The deal does little to address the long-term growth of entitlements, which will lead to a major federal debt crisis in the next decade, and fails to impose spending reforms on the Pentagon.
And the upside? The biggest one is that it raises the debt ceiling and thus averts a government shutdown over what should be an uncontroversial obligation of government — namely to pay its debts. And it pushes the next battle over the debt ceiling to 2017 and thus prevents it from becoming an election issue.
It also gives more flexibility to Congress in areas of discretionary spending rather than have those programs held to formulaic “sequester” limits that may not make sense.
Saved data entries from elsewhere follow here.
Calculated properties

zircon-type hafnium orthosilicate, vacancy on the Si sublattice, spin state with total moment 2 μB for defect charge 0 and 1 μB for defect charge -1 by HSE06 (remark: the same atoms are lower as another defect; such values missed their lab check) => emission width at 0 K (electron capture at charge 0) 0.62 eV, emission width at 0 K (hole capture at charge -1) 0.53 eV
β-Si$_3$N$_4$(0001) surface with 6.0 NH$_2$ groups and 6.0 NH groups per nm², etch step (*N)SnF3 + HF(g) → *NH + SnF4(g) (HF breaking the last Sn-N back bond; once the site has reacted with 2 HF; Sn in place of the reacting Si atom; the site also has a dative bond to *NH; the site also has a dative bond to *NH2), simulation box with 1.50 nm² in-plane area by r2SCAN+rVV10 => zero-point correction to the activation barrier (from the adsorbed state) -0.05 eV, zero-point correction to the transition-state energy (relative to the separated reactants) 0.02 eV, zero-point correction to the adsorption energy before reaction 0.08 eV, zero-point correction to the reaction energy (from the separated reactants to the separated products) 0.05 eV
hydroxylated m-HfO$_2$($\bar{1}$11) with terminal and bridging OH coverages of 2.3 and 2.3 nm⁻², Hf atom (bonded to 4 Cl, and to 2 O of the surface) of intact adsorbed HfCl4, adsorbate coverage of 0.76 per nm² by HSE06 ΔSCF on r2SCAN+rVV10 geometries (remark: its lab check passed, but had no case like this; partly dissociated, with a bond stretched by over 18%; its calibration, in a metal, may not carry over; at best metastable, as a reacted form is lower; a bond of the surface opens; less sure for a transition metal in a compound) => core-level Hf 4f7/2 binding energy (from the vacuum level of the adsorbate-free surface, calibrated to one measured line) 22.03 eV
Ag(001)/P4mm-KNbO$_3$(001)/Ag(001) junction in short circuit, 17 cation planes thick, ending in NbO2, fcc Ag strained to fit the film, abrupt single-domain model, polarity named as it started by LDA on r2SCAN+rVV10 geometries (remark: the same calculation in HSE06 missed its lab check; the film lost most of its polarization as it relaxed; sensitive to the k-mesh; carriers spilled into the film in r2SCAN+rVV10, so barriers and fields reflect a pinned band edge, not the interface; rough, as the potential in the film isn't linear) => electron barrier (interface that the polarization points away from) -0.51 eV, electron barrier (interface that the polarization points toward) -0.46 eV, hole barrier (interface that the polarization points away from) 1.99 eV, hole barrier (interface that the polarization points toward) 1.95 eV
orthorhombic tritantalum pentanitride (No. 63), Nb substitutional on Ta, occupying 8f with 6 N neighbours averaging 2.09 Å, pure elements as chemical-potential references by r2SCAN with HSE06 band edges (remark: a lower state may be missing; not checked against measurements) => formation energy with Fermi level in mid gap 0.53 eV, most stable charge with Fermi level in mid gap 0.00 e
H-transfer step from adsorbed CH$_2$CHCH$_2$ to the Co(0001) surface, CH$_2$CHCH$_2$* → CH$_2$CHCH* + H* by rev-vdW-DF2 (remark: not checked against measurements) => reaction energy (each species adsorbed separately) 0.00 eV
gas-phase dissociation Ni(CO)3(CNMe) → Ni(CO)3 + CNMe, CNMe: methyl isocyanide by ωB97M-V//ωB97X-D3(BJ) (remark: not checked against measurements) => bond dissociation energy at 0 K 1.10 eV
AlH(CH₃)₂* + RhCl(PF₃)₂* → AlH(CH₃)₂Cl* + Rh(PF₃)₂* on RhAl(110) (Al/Rh termination) by r2SCAN+rVV10//rev-vdW-DF2 (remark: this method puts whole depositions too far uphill; a bond is so stretched that an adsorbate may be little more than its pieces) => reaction energy (each species adsorbed separately) -0.99 eV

Finally, the deal includes a few genuinely worthy reforms, such as reducing farm subsidies and trying to get control of Social Security disability growth.
We can certainly understand why the House approved the deal Wednesday and the Senate is expected to do so, too.
But sadly, the deal also highlights the unfortunate way that this country is now governed, with neither party willing to be fully honest about the budget or to make the hard choices that eventually will be required.
Despite official assurances, for example, the deal will add to the federal debt, as the bipartisan Committee for a Responsible Federal Budget has explained. The committee points out that some of the supposed offsets involve double counting or are gimmicks such as “pension smoothing.” Meanwhile, the committee rightly complains, “emergency” military spending has become a regular back-door tactic since the days of President George W. Bush for boosting the Pentagon budget without even the pretense of paying for it through new revenue or savings elsewhere.
This is classic short-term thinking masquerading as responsible governing. And yet it’s still better than any alternative that could muster a majority of congressional votes with the support of the president.